I am a dad with a lawn. I love having a lawn, because it's a pastoral, free-range pen where I can send my boys when they're feeling too bickeriffic. I can also sentence these same boys to yard work when one of them, for example, hands in a cursive handwriting book with 40 (FOR. TEE.) unfinished pages. You gonna shirk your homework, boy-o? I've got lots of recalcitrant, prickly weeds with your name on 'em.
The other important thing? Backyard Camping, which is a lot like real camping, in that you can show your kids how not to freak out when a Daddy Longlegs wanders into your bedroll. Also, though, you've got a nice, (mostly) clean bathroom right there, 20 feet away. Right next to the fridge.
When the weather finally broke into spring, I invested in a four-person dome tent that we've been using nonstop ever since.
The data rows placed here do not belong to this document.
Calculated properties

r2SCAN+rVV10 run on GaSb, boron at an interstitial site (B_i) (remark: the guest may have taken a host atom's site) finished: boron Bader net charge at a total defect charge of +1 = -0.34 e
transition-state theory on optB88-vdW//r2SCAN+rVV10 run on clean Pt(111) surface, reaction MoCl5 → MoCl5* (between the inhibitors) at a full inhibitor layer of trimethoxy(propyl)silane (bound by Si(nPr)(OMe)3 → SiC6H15O3* + ½ H2; 1.8 per nm²), 1.67 nm² surface unit cell, gas-phase pressure of 10 Pa (remark: not checked against measurements; from a constrained structure, not a true saddle; the adsorbed precursor is ionized, so this holds only at about one per cell; the inhibitors move aside, over an unknown barrier; the top may be a constrained point on the way into the layer; with estimated vibrations) finished: log10 of the first-order rate constant for reaction of the adsorbed species, in s⁻¹, at 400 °C = 8.4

Calculated properties

La3Y2Co2 [C2/m]; r²SCAN; elastic stiffness constant C46 0.9 GPa
Cs4P2Se9 [C2/c]; r2SCAN+rVV10; elastic stiffness constant C11 26.4 GPa; elastic stiffness constant C12 12.0 GPa; elastic stiffness constant C13 9.7 GPa; elastic stiffness constant C22 20.4 GPa; elastic stiffness constant C23 8.0 GPa; elastic stiffness constant C33 28.3 GPa
Y8P3SeS4 [R-3m]; r²SCAN; elastic stiffness constant C11 167 GPa; elastic stiffness constant C12 45.7 GPa; elastic stiffness constant C13 62.6 GPa; elastic stiffness constant C33 146 GPa; elastic stiffness constant C44 77.6 GPa; elastic stiffness constant C14 -23.8 GPa
Sc2Pt3Al5 [Cmc21]; r²SCAN; elastic stiffness constant C44 29.3 GPa; elastic stiffness constant C55 51.0 GPa; elastic stiffness constant C66 54.3 GPa
AsP3 [Cm]; r2SCAN+rVV10; elastic stiffness constant C44 51.9 GPa; elastic stiffness constant C55 34.4 GPa; elastic stiffness constant C66 27.3 GPa; elastic stiffness constant C15 -19.2 GPa; elastic stiffness constant C25 -6.9 GPa; elastic stiffness constant C35 -44.9 GPa
La2Ir2Zn3 [C2/m]; r²SCAN; elastic stiffness constant C46 -1.9 GPa
Y4Fe4Al [C2/m]; r²SCAN; elastic stiffness constant C46 -5.8 GPa
TiNb2Al2 [P4/mbm]; r²SCAN; elastic stiffness constant C11 275 GPa; elastic stiffness constant C12 67.5 GPa; elastic stiffness constant C13 110 GPa; elastic stiffness constant C33 229 GPa; elastic stiffness constant C44 131 GPa; elastic stiffness constant C66 108 GPa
Crystal & Space group & Case & Theory & Remark & Result & expt. \\
\hline
Ta$_2$W$_3$C$_5$ & #187 & - & SevenNet-0 (machine-learned potential) & - & mean atomic volume 11.1 Å³/atom & - \\
Pb$_2$Ca$_6$NF & #225 & - & HSE06 & - & formation energy -1.27 eV per atom & - \\
KNa2Au3SbP & R3m & - & r2SCAN & - & formation energy -0.50 eV per atom & - \\
Hg3In3As2PSe3 & Cm & - & AM05 & doubtful: it includes the strain energy of another functional's geometry & formation energy -0.24 eV per atom & - \\
AlInS$_2$ & #46 & - & r2SCAN & - & orientationally averaged electronic relative permittivity ε$_r$,∞ 7.227; isotropically averaged refractive index n(λ → ∞) 2.688 & - \\
GaB$_2$N$_2$P & #119 & - & PET-OMat-S (machine-learned potential) & doubtful & mean phonon thermal conductivity κ$_{ph}$ at a temperature of 300 K 30.34 W/mK; κ$_L$ perpendicular to c at 300 K 34.67 W/mK; lattice thermal conductivity parallel to c (300 K) 21.66 W/mK; average κ$_L$ at 300 K (isotopically pure) 31.59 W/mK & - \\
Sn$_3$Pb$_3$Se$_2$Te$_4$ & #12 & - & r2SCAN & - & lowest optical phonon frequency at Γ (imaginary shown as negative) -34.71 cm⁻¹ & - \\
LaScGa2 & P4/mmm & +0.5% uniaxial strain along [001] & r2SCAN & - & mean atomic volume 22.5 Å³/atom & - \\
BiK$_2$CsF$_6$ & #146 & - & GW (G0W0 from r2SCAN) & - & theoretical bandgap 7.77 eV & - \\
K$_3$Cs$_3$Br$_2$ClI$_3$ & #8 & - & r2SCAN & - & electron effective mass m* 0.38 mₑ & - \\
beta-TeO$_3$ & - & -2% biaxial strain parallel to (0001) & PET-MAD-S 1.6+D3(BJ) (machine-learned potential) & - & mean atomic volume 11.1 Å³/atom & unstrained TeO3 (R-3c): volume = 11.35 Å³/atom (diffraction) \\
Zn$_6$S$_5$Se & #12 & - & r2SCAN & - & mean atomic volume 16.6 Å³/atom & - \\
Ni$_5$Nb & #65 & - & optB86b-vdW & - & electronic DOS in a window of about ±0.2 eV centered on the Fermi energy 0.846 states/eV per atom & - \\
ZnCaOSe & #186 & - & TM & - & formation energy -1.81 eV per atom & - \\
PdV$_6$Si & #200 & - & PBEsol & - & compression modulus 213 GPa & - \\
AlYSi$_2$O$_7$ & #5 & - & PBEsol & - & electron effective mass m* 0.48 mₑ & - \\
Al$_2$InN$_3$ & #44 & +1.2% biaxial strain parallel to (001) & PET-MAD-S 1.6 (machine-learned potential) & - & E(ε) − E(0) 2.600 meV per atom; mean in-plane stress (negative in compression) 2.871 GPa & - \\
Pb$_5$S$_4$Te & #12 & - & HSE06 & doubtful & orientationally averaged effective hole mass (harmonic average) 0.154 mₑ & - \\
Ag2HgPbS2Se2 & Fmm2 & - & PBEsol & - & compression modulus 55 GPa & - \\
GeNb$_2$GaSb$_2$ & #115 & - & PET-OMat-S (machine-learned potential) & - & mean atomic volume 19.5 Å³/atom & - \\
GaAl4PAs4 & Imm2 & at 3 GPa & LDA & - & theoretical bandgap 1.39 eV & - \\
K3LuNb2O8 & P-3m1 & - & r2SCAN & - & mean atomic volume 17.1 Å³/atom & - \\
Lu2Pt2Al & C2/m & - & MS-B86bl & - & theoretical bandgap 0.00 eV & - \\
SnLiRbCl$_6$ & #149 & at 1 GPa & r2SCAN & without LO-TO splitting & highest Γ-point phonon frequency 329 cm⁻¹ & - \\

DFT results

Formula & Space group & System & Functional & Result \\
\hline
orthorhombic Al3Mo13 & Amm2 & - & MACE-MPA-0 (machine-learned potential) & bulk modulus 257 GPa \\
GaAlBAs3 & Cm & on the lattice of GaAlBP3 & DFT (PBEsol) & computed smallest direct gap 0.667 eV \\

[DFT (PBEsol)] Al2NP in No. 156, (11-20)-oriented surface, 6.9 Å film: electron affinity = 3.82 eV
Simulation summary

Crystal	Method	Remark	Result
Fm-3m CaTe(100) on R-3m NaLuS2(10-14)	r2SCAN+rVV10 with HSE06 band edges	-	valence-band offset (film minus the substrate) 1.12 eV; conduction-band offset (film minus the substrate) -0.101 eV
monolayer TiS3 on Cd(0001)	r2SCAN+rVV10 with HSE06 band edges	this method failed a lab check: a barrier's change between two contacts, against spectra	n-type SBH 0.172 eV; p-type SBH 0.944 eV
Fd-3m NdMg2(110) on Pnma Co2Si(001)	r2SCAN+rVV10	-	work of separation per unit area 3.19 J m⁻²; closest atomic contact across the interface 2.47 Å; contact potential difference (CPD) -1.51 eV
tetragonal CsAgO(110)/cubic ZrO₂(111) interface	r2SCAN+rVV10	-	work of separation per unit area 0.370 J m⁻²; closest atomic contact across the interface 3.13 Å; interfacial dipole -1.19 eV
chalcopyrite MgGeAs₂(001) with a monoclinic SrGa₄O₇(100) overlayer	r2SCAN+rVV10 with HSE06 band edges	-	valence-band offset (film minus the substrate) -3.03 eV; conduction-band offset (film minus the substrate) -0.167 eV
monoclinic In₂Ge₂O₇(010) with a rhombohedral BiI₃(0001) overlayer	r2SCAN+rVV10 with HSE06 band edges	-	valence-band offset (film minus the substrate) 0.895 eV; conduction-band offset (film minus the substrate) -0.980 eV
single-layer PdSe₂ in contact with Sn(100)	r2SCAN+rVV10	-	unrelaxed separation energy per unit area 0.586 J m⁻²; monolayer–substrate separation 2.83 Å; work function Φ of the contact 4.24 eV; vacuum level change (sheet-covered minus bare surface) 0.302 eV
trigonal MgI₂(0001) with a hexagonal CaIn₂P₂(0001) overlayer	r2SCAN+rVV10 with HSE06 band edges	-	valence-band offset (film minus the substrate) 2.58 eV; conduction-band offset (film minus the substrate) -0.414 eV
scheelite CaWO₄(101) with a monoclinic ZnWO₄(010) overlayer	r2SCAN+rVV10 with HSE06 band edges	-	valence-band offset (film minus the substrate) -0.500 eV; conduction-band offset (film minus the substrate) -1.73 eV
Al3Nb on amorphous SiO2	r2SCAN meta-GGA	a learned potential made the glass	Φm,eff 3.86 eV; separated-electrode WF 4.22 eV; unrelaxed interfacial separation energy per unit area 0.555 J m⁻²
MgO(001) (rock salt structure) with a Mo(110) overlayer	r2SCAN+rVV10	this method failed a lab check: a work of adhesion's change between two substrates	interface separation energy 0.990 J m⁻²; interfacial work of adhesion (bounded above by 2γ of the metal) 0.986 J m⁻²; contact angle θ 135 deg
trirutile MgTa₂O₆(100) with an orthorhombic Ag₂GeS₃(110) overlayer	r2SCAN+rVV10 with HSE06 band edges	-	valence-band offset (film minus the substrate) 2.77 eV; conduction-band offset (film minus the substrate) -0.0538 eV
{"formula": "Sr₃PbO₄", "sg": "#42", "xc": "HSE06", "theoretical VBM–CBM gap [eV]": 3.38}
{"formula": "YWN₃", "sg": "#15", "xc": "HSE06", "theoretical VBM–CBM gap [eV]": 3.38}
{"formula": "titanium dioxide", "sg": "#10", "xc": "HSE06", "theoretical VBM–CBM gap [eV]": 3.94, "measured": "TiO2 (anatase, I41/amd): band gap = 3.2 eV (bulk)"}
{"formula": "AuIrS₂", "sg": "#166", "xc": "HSE06", "theoretical VBM–CBM gap [eV]": 2.10}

Calculated properties

We ran vdW-DF-cx on CuZnAs in P6₃mc (remark: doubtful: it includes the strain energy of another functional's geometry) and found that its ΔHf is 0.01 eV per atom.

When BaMgZnGa₂ in F222 is calculated with PET-OMat-S (machine-learned potential), the ΔHf is -0.33 eV per atom.

When HfPo in P6₃/mmc is calculated with RPA@r2SCAN, the ΔHf is -0.26 eV per atom.

We ran hybrid DFT (HSE06) on KGaSiS4 in I-4 (I-4 order with 33% unlike pairs) and found that its ΔHf is -0.89 eV per atom.

We ran DFT (LDA) on YAuSi in P6₃/mmc and found that its ΔHf is -0.92 eV per atom.

When Ru₂CoNiAl₄ in P4mm is calculated with DFT-PBEsol, the ΔHf is -0.64 eV per atom.

When Ge₂TeSe₆ in P-31m is calculated with DFT (LDA) (remark: doubtful: it includes the strain energy of another functional's geometry), the ΔHf is -0.09 eV per atom.

When HfPt7 in Fm-3m is calculated with hybrid DFT (HSE06) (remark: doubtful: it includes the strain energy of another functional's geometry), the ΔHf is -0.61 eV per atom.

We ran PET-OMat-S (machine-learned potential) on FeCoPtNi in P2/m and found that its ΔHf is -0.08 eV per atom.

We ran LAK on ordered Hf₀.₂₅Zr₀.₇₅Si₀.₅Ge₀.₅ in Pm (remark: doubtful: it includes the strain energy of another functional's geometry) and found that its ΔHf is -0.80 eV per atom.

We ran hybrid DFT (HSE06) on CaAuIn3 in I4mm and found that its ΔHf is -0.45 eV per atom.

We ran MACE-MPA-0 (machine-learned potential) on Ga₂Al₄P₃As₃ in P3m1 and found that its ΔHf is -0.49 eV per atom.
DFT results

At the HSE06 with independent particles, at long wavelengths level, TiSnO4 in Cmmm shows a zero-frequency IPA birefringence from the HSE06 band structure of 0.170 and an independent-particle refractive index n(λ → ∞) from the HSE06 band structure of 2.10.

First-principles data

NH$_4$TlGe$_2$Cl$_6$ (Pc) was studied in r2SCAN+rVV10, where its magnetic moment per atom equals 0.00 Bohr magnetons per atom. Within r2SCAN+rVV10, NaSnN (R3m) is found to have a density of 4.98 g/cm^3, a decomposition energy ΔE$_d$ (compound minus competing phases) of 13 meV/atom and a cohesive energy of 3.35 eV per atom. the Co-Ni-Ga compound CoNi$_2$Ga$_3$ (P$\bar{3}$m1) was studied in r2SCAN, where its formation energy per atom equals -0.30 eV per atom. Within r2SCAN, HfZr$_2$PS$_4$ (R$\bar{3}$m) is found to have a modulus of rigidity (G) of 22 GPa and a Young's modulus of elasticity of 54 GPa. MnFeCo4AlSi (P4/mmm) was studied in r2SCAN, where its calculated bandgap energy equals 0.00 eV. Within r2SCAN, Ba8Zr3Sb4O24 (Pm-3m) is found to have a mean atomic volume of 14.6 A^3/atom. KLiCu$_2$Si$_4$O$_{12}$ (C2/m) was studied in r2SCAN+U, where its formation energy per atom equals -2.36 eV per atom. the yttrium gold oxide YAuO$_3$ (Pbcm) was studied in r2SCAN, where its formation energy per atom equals -2.08 eV per atom. Within r2SCAN fit to orders, Ni$_8$OSe$_{15}$ (Cm) (transition: Curie) is found to have a Curie–Weiss temperature Θ$_{CW}$ from exchange parameters fitted to magnetic orderings of -734 K. Within r2SCAN, the (10$\bar{1}$) face of niobium triselenide (P2$_1$/m) is found to have a hydrogen adsorption energy calculated with the r²SCAN functional of 0.62 eV. the cesium zinc selenide Cs$_2$ZnSe$_2$ (C2/m) was studied in r2SCAN+rVV10, where its mean atomic volume equals 43.3 A^3/atom. Within r2SCAN, the (20$\bar{2}$1) face of strontium calcium arsenide Sr$_3$Ca$_2$As$_3$ (P6$_3$/mcm) is found to have a workfunction of 2.48 eV. Within HSE06, TlSrBr2Cl (Cmcm) is found to have a calculated smallest direct gap of 4.90 eV. Within r2SCAN+rVV10, CsRbNa$_2$ZrO$_4$ (Ima2) is found to have a magnetic moment per atom of 0.00 Bohr magnetons per atom. Within G₀W₀@r2SCAN, the potassium sodium gallium telluride KNa$_3$Ga$_4$Te$_8$ (P422) is found to have a calculated G0W0 band gap of 1.38 eV. Within HSE06, In4GeS4 (Pa-3) is found to have a calculated bandgap energy of 2.02 eV. strontium digermanide (Pnma) was studied in r2SCAN+rVV10, where its bulk modulus K equals 39 GPa. Within r2SCANh, In15NbMo8O48 (Cmm2) is found to have a density of 6.37 g/cm^3 and a decomposition energy ΔE$_d$ (compound minus competing phases) of 51 meV/atom. The (11$\bar{2}$0) face of tantalum iron germanide Ta$_2$Fe$_3$Ge$_2$ (R3m) (spin-paired calculation) was studied in r2SCAN, where its workfunction equals 4.46 eV. Within r2SCAN, the (011) face of Ti-Mn-Co compound TiMnCo (Cmcm) is found to have a workfunction of 3.77 eV. Within r2SCAN+rVV10, Na$_2$Si$_7$As$_6$ (C2/m) is found to have a mean atomic volume of 23.1 A^3/atom. Within r2SCAN, Mg2RuO4 (P4122) is found to have a magnetic moment per atom of 0.00 Bohr magnetons per atom. A neutral Sc monovacancy ($\mathrm{V_{Sc}}$) in scandium cobalt gallium silicide Sc$_9$Co$_4$Ga$_2$Si (P4/mmm) was studied in r2SCAN, where its vacancy-induced change in total magnetic moment equals 2.56 μB. Within r2SCAN+rVV10, the (10-10) surface of TaOI3 (P63/mcm) is found to have a surface energy per unit area of 0.10 J/m2.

DFT results

Within PET-OMat-S (machine-learned potential), SrAuZn3 (space group I4mm, No. 107) is found to have a shear modulus (Hill average) of 16.57 GPa, a Young's modulus (Hill average) of 45.15 GPa, an elastic constant C11 of 73.02 GPa, an elastic constant C12 of 41.01 GPa, an elastic constant C13 of 46.68 GPa and an elastic constant C33 of 79.48 GPa.
NbAu2 (space group Cmmm) was studied in r²SCAN+SOC, where its density of states within about 0.4 eV of the Fermi level equals 0.332 states/eV per atom.
A Fe_{Ru} center (site 5 of 7) in Ru7Co5 (space group P3m1, No. 156) (4.76% Fe) was studied in HSE06 hybrid DFT (remark: not the ground state), where its density of states within about 0.4 eV of the Fermi level equals 0.505 states/eV per atom, its spin polarisation near the Fermi level equals 1.05 %, its net spin moment of the cell equals 36.09 μB and its largest spin moment on one atom equals 3.354 μB.
A (100) slab of BaFeSi3 (about 8 Å thick (on the ordered crystal's own axes)) was studied in vdW-DF-cx, where its magnetic moment equals 0.22 μB per atom.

With PBEsol, we obtain for ordered ZnSe₀.₇₅Te₀.₂₅ (I4̄2m) a ΔE_f of -0.59 eV/atom.

Calculations on CuSnSb₂ (I4̄2d) with PET-OMAD-S (machine-learned potential) yield a ΔE_f of 0.13 eV/atom.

The boys have loaded it with books and sleeping bags and weapons and games, and we sleep in it just about every weekend. When we're in there, it's easy to pretend we're deep in the woods because I'm surrounded by woods and polite neighbors. All you can hear is the crickets and the above-ground pool next door, whose filter babbles the water like a tributary.
The first two times I crashed in there, I couldn't sleep to save my life. Then I got smart and went to one of those Outdoors Retailers that sells you anything you need to climb Mt. Hood and shoot eight reindeer when you get there, and I bought a camp bed. Now, I can't get enough. My yard is my Ambien. I sleep like the dead, straight through until morning. It's amazingly life-affirming.
And now, I can't help myself. I've acclimated. I'm in there every night, whether or not the kids are over. I have an external playhouse, and my house-house is just a big shed with my stuff in it.
I do, however, have to remember to move the tent every so often, lest I kill off the grass in big, square swaths. I'm thinking of making an oversized chessboard.